Fox News guest tells anchor that “the Mueller investigation has merit to continue”

Tom Rogan: Russian lawyer's presence at Trump Tower meeting shows “a Russian intelligence effort to create effect in the American democratic process”

From the May 16 edition of Fox News' America's Newsroom:

BILL HEMMER (ANCHOR): Another alert now, this is what we've been waiting on. Senate Judiciary Committee now releasing 2500 documents relating to the June 2016 meeting at Trump Tower that took place between Trump campaign officials and a Russian lawyer with apparent links to the Kremlin. Tom Rogan, politics, foreign policy writer, Washington Examiner, you've been going through these, Tom, good morning to you. What have you been able to summarize so far in the past couple of minutes?

TOM ROGAN (WASHINGTON EXAMINER): Well, in a challenge to us in the news business these documents were released just now, but the basic premise here I think is what are we going to be looking at here? We have testimony from a number of individuals, a number of Russians as well as the Russian lawyer who was present at that meeting. So I think there will be two points here. On the president's side, the people who support the president, they will be looking for things that say actually this meeting was taking place, as the White House has said, in relative good faith. That it was a meeting, it was a sit-down, it was a discussion about issues related to the campaign but it didn't involve collusion. On the other side, it will be an attempt to go through the documents, see what is redacted, see contradictions in what, for example, Donald Trump, Jr., has said and what, for example, [Natalia Veselnitskaya] the Russian lawyer has said.

HEMMER: The Russian lawyer. Does this potentially settle it or does it take us down another rat hole? 

ROGAN: It moves the process forward because it gives ammunition to -- I think ultimately it will be a net gain for the president. You suspect the Republican-controlled Senate Judiciary Committee would not have released this at the present moment if it had a negative connotation for the president. What it will do is for him, give him an argument to say look, the Mueller investigation has gone on too long, etc. as he has been doing, trying to move that into the political debate forum where he has more opportunity. But of course, behind the scenes Mueller has a lot of other stuff that is not in these files.

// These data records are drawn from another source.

DFT results

[RPBE//rev-vdW-DF2] dissociation of adsorbed AlBrI₂ into AlBrI* and I* on Al-terminated Al₃Ta(110): activation barrier relative to the adsorbed reactant = 0.27 eV, E_TS relative to the gas-phase reactant = -1.30 eV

Computed values

- CsGeP [P3m1]: GGA-PBEsol stiffness matrix element C33 54.63 GPa, stiffness matrix element C44 23.98 GPa, Poisson's ratio ν_H in the Hill approximation 0.255, isotropic aggregate V_P 3.682 km/s, S-wave velocity of the polycrystalline material 2.111 km/s, Debye temperature from elastic constants 229.9 K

Simulation summary

Ga9Zn2Mg3 (space group Immm, orthorhombic)
functional: r²SCAN
shear modulus: 7.0 GPa
Young's modulus: 20.2 GPa
Poisson ratio: 0.45
density: 5.55 g/cm³
hydrostatic bulk modulus: 62.5 GPa
universal anisotropy index: 26

Ga2Au3La2 (space group Cmcm, orthorhombic)
functional: r²SCAN
volume: 22.7 Å³ per atom

In4Pt2Pd3 (space group C2/m, monoclinic)
functional: r²SCAN
states at the Fermi level: 0.28 per eV per atom

Pd2ScGe (space group Cmcm, orthorhombic)
functional: r²SCAN
electrons per atom (filled shells, Ge 4p): 3.0
band centre from the Fermi level (filled shells, Ge 4p): -3.84 eV

RhEuSr3O6 (space group R-3c, rhombohedral)
functional: r²SCAN shifted to the HSE06 gap
refractive index at 589 nm (across c): 2.08
refractive index at 589 nm (along c): 2.60

Ca6P3N (space group R-3)
functional: r²SCAN+rVV10
mean Bader basin volume (Ca): 15.6 Å³
mean Bader basin volume (P): 46.9 Å³
mean Bader basin volume (N): 24.1 Å³

ZnTiN2 (space group I-42d)
functional: r²SCAN
gap slope with pressure: -4.5 meV/GPa
computed gap slope with log volume: 0.78 eV
computed least direct gap slope with log volume: -0.01 eV
hydrostatic bulk modulus: 172 GPa

Bi4O4ICl3 (space group P4mm, tetragonal)
functional: r²SCAN+rVV10
field gradient Vzz (I): 3.94 ×10²¹ V/m²
field gradient's asymmetry (I): 0.00
quadrupole coupling size (I): 65.5 MHz
highest NQR line (I): 19.6 MHz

Computed values

LAK run on PtAuB2 (F222) (remark: doubtful: it includes the strain energy of another functional's geometry) finished: mixing enthalpy with respect to I4/mmm PtB and I4/mmm AuB = 69.73 meV atom⁻¹
DFT-r2SCAN run on Pt3AuB4 (C222) (remark: doubtful: the cell and its end members may not have kept one structure) finished: mixing enthalpy with respect to I4/mmm PtB and I4/mmm AuB = 38.69 meV atom⁻¹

DFT results

dielectric-dependent range-separated hybrid r2SCAN run on an adatom of Cu on free-standing monolayer 2H-WSe2 finished: charge state with the lowest formation energy at midgap E_F = 1 e, largest stable q (signed) = 1 e, minimum stable defect charge q_min = -1 e
rev-vdW-DF2 run on Mo_S defect in freestanding single-layer 2H-MoS2 at +2% biaxial strain finished: charge state with the lowest formation energy at midgap E_F = 0.00 e
rev-vdW-DF2 run on an adatom of S on free-standing monolayer WS2 (2H) under 2% biaxial tension finished: charge state with the lowest formation energy at midgap E_F = 0.00 e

Simulation summary

monoclinic LiTlIn2I4 in P2/m by r2SCAN+rVV10 shifted to the HSE06 gap → refractive index in the long-wavelength limit 2.48, ε_inf 6.14, refractive index at a wavelength of 589 nm 2.78, long-wavelength birefringence 0.057, Δn at 589 nm 0.061, direct absorption edge (α = 1 μm⁻¹) 2.00 eV
orthorhombic NpBr3Cl in Pmma by r2SCAN+rVV10 shifted to the HSE06 gap → refractive index in the long-wavelength limit 1.95, ε_inf 3.80, refractive index at a wavelength of 589 nm 2.02, long-wavelength birefringence 0.189, Δn at 589 nm 0.224, νd 15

DFT results

r2SCAN predicts that the (10-11) surface plane of Ta<sub>3</sub>C (#166) has a surface energy γ of 3.0 J/m^2.
r2SCAN predicts that the (10-14) surface plane of Ni<sub>3</sub>Si<sub>4</sub> (#166) (remark: on (10−14), S next to Si, H to Ni and Si) has an adsorption energy ΔE<sub>ads</sub> of H<sub>2</sub>S dissociated into neighboring fragments, calculated with r2SCAN of -1.04 eV.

Simulation summary

Compound  Symmetry  System  Theory  Theoretical E_g^dir − E_g (with SOC) [eV]
Ge₂NiSe₄  P2/m  gap: HSE06, wavelength: 1550, thickness: 500  HSE06 (with PBE's spin-orbit coupling added)  0.58
PtAs₂ (platinum diarsenide)  Pa3̄  gap: HSE06, wavelength: 589, thickness: 500  HSE06 (with PBE's spin-orbit coupling added)  0.73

Computed values

We ran r2SCAN on PmTb3N4 (space group P2/c) and found that its effective electron mass in the b direction is 0.16 mₑ, its electron effective mass along [101] is 0.16 mₑ and its electron effective mass along [10−1] is 0.19 mₑ.
When C12H8N6O2S (space group C2/c) is calculated with r²SCAN+rVV10, the unsigned quadrupole coupling constant (QCC) of S is 13.0 MHz and the highest NQR transition frequency for S is 6.82 MHz.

Computed values

Compound; Symmetry; Functional; Result
AcInPuO6; P-31c; r2SCAN+U; "mean atoms-in-molecules (AIM) basin volume for In 11.9 Å^3; mean atoms-in-molecules (AIM) basin volume for Ac 23.1 Å^3; mean atoms-in-molecules (AIM) basin volume for Pu 13.8 Å^3; mean atoms-in-molecules (AIM) basin volume for O 16.0 Å^3"
Cu2HgSiTe3S; Cm; GW (G₀W₀@HSE06); "renormalisation factor Z at the valence-band maximum 0.76; renormalisation factor Z at the conduction-band minimum 0.79"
Simulation summary

- Hg₂P₂Se₆ in P1̄: DFT-r2SCAN ε_inf 7.53
- sodium aluminum fluoride (NaAlF₄) in C2: DFT-r2SCAN ε_inf 1.72, wavenumber of the softest optical phonon 69 1/cm, frequency of the highest optical mode at the Γ point (LO–TO splitting included) 783 1/cm, dielectric factor 1/ε∞ − 1/ε0 in the Fröhlich coupling 0.390
- yttrium iodide (YI₃) in R3̄: DFT-r2SCAN ε_inf 4.11
- YB₃O₆ in C2: DFT-PBEsol ε_inf 2.78, min ω_opt(Γ) 137 1/cm, frequency of the highest optical mode at the Γ point (LO–TO splitting included) 1543 1/cm
- sodium platinum telluride (Na₂PtTe₂) in Immm: DFT-r2SCAN ε_inf 7.87
- Tl2Ba3N4 in Pnna: DFT-r2SCAN ε_inf 7.86, min ω_opt(Γ) 2 1/cm, frequency of the highest optical mode at the Γ point (LO–TO splitting included) 489 1/cm
- NaAl11O17 in P63/mmc: DFT-HSE06 ε_inf 2.64, min ω_opt(Γ) -13 1/cm, frequency of the highest optical mode at the Γ point (LO–TO splitting included) 1136 1/cm
- SnPO₃F in P1: DFT-r2SCAN ε_inf 2.75, min ω_opt(Γ) 34 1/cm, frequency of the highest optical mode at the Γ point (LO–TO splitting included) 1219 1/cm, average frequency of the IR-active modes 107 1/cm
- RbNaTa2O6 in R3m: DFT-r2SCAN ε_inf 4.75, wavenumber of the softest optical phonon 66 1/cm, frequency of the highest optical mode at the Γ point (LO–TO splitting included) 929 1/cm, frequency of Na vibrating in phase with its periodic images 117 1/cm
- cadmium chloride (CdCl₂) in R3̄m: DFT-r2SCAN ε_inf 3.28
- TlSe-type TlInTe₂: DFT-r2SCAN ε_inf 11.22
- ZnGeTe₂ in P3m1: DFT-r2SCAN ε_inf 14.29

HEMMER: Back up just a moment. If you're part of the intel community or part of the former intel community, rather, and you are inside this closed-door hearing with Senate leaders today, what in these documents would support the investigation that the Russia matter should continue? Or is there something there?

ROGAN: I think the most operative point is the presence of that lawyer, again, in the sense that she was a pretty thinly veiled cut-out, which is an intermediary for the Russian intelligence services, for the Kremlin indeed, and not simply for the intelligence services and that we know that the Russians were trying to mess around with the U.S. election. Her presence there doesn't necessarily indict the Trump people who met with her but it does show a Russian intelligence effort to create effect in the American democratic process, and so at that baseline the Mueller investigation has merit to continue in my opinion. But of course a lot of people will disagree. 

HEMMER: Bill Mears who covers the Supreme Court for us out of Washington, D.C., a producer down there, saying in the documents it shows that Trump Jr. went into that meeting in Trump Tower in 2016 with skepticism. At the same time, the AP is running a story here that Trump, Jr. told the Senate Judiciary Committee that he could not remember whether he had talked about the Russia matter with his father according to these transcripts released. Rob Goldstone apparently made the initial outreach to Trump, Jr. Does that name ring a bell for you, Tom?

ROGAN: Yes, it does. Rob Goldstone, I think, will have some issues down the road in terms of he is someone who has pinged up on the British deep state radar, let's say, before. And he effectively I think shares the same role as Veselnitskaya in the sense that he is seen as a Russian intermediary.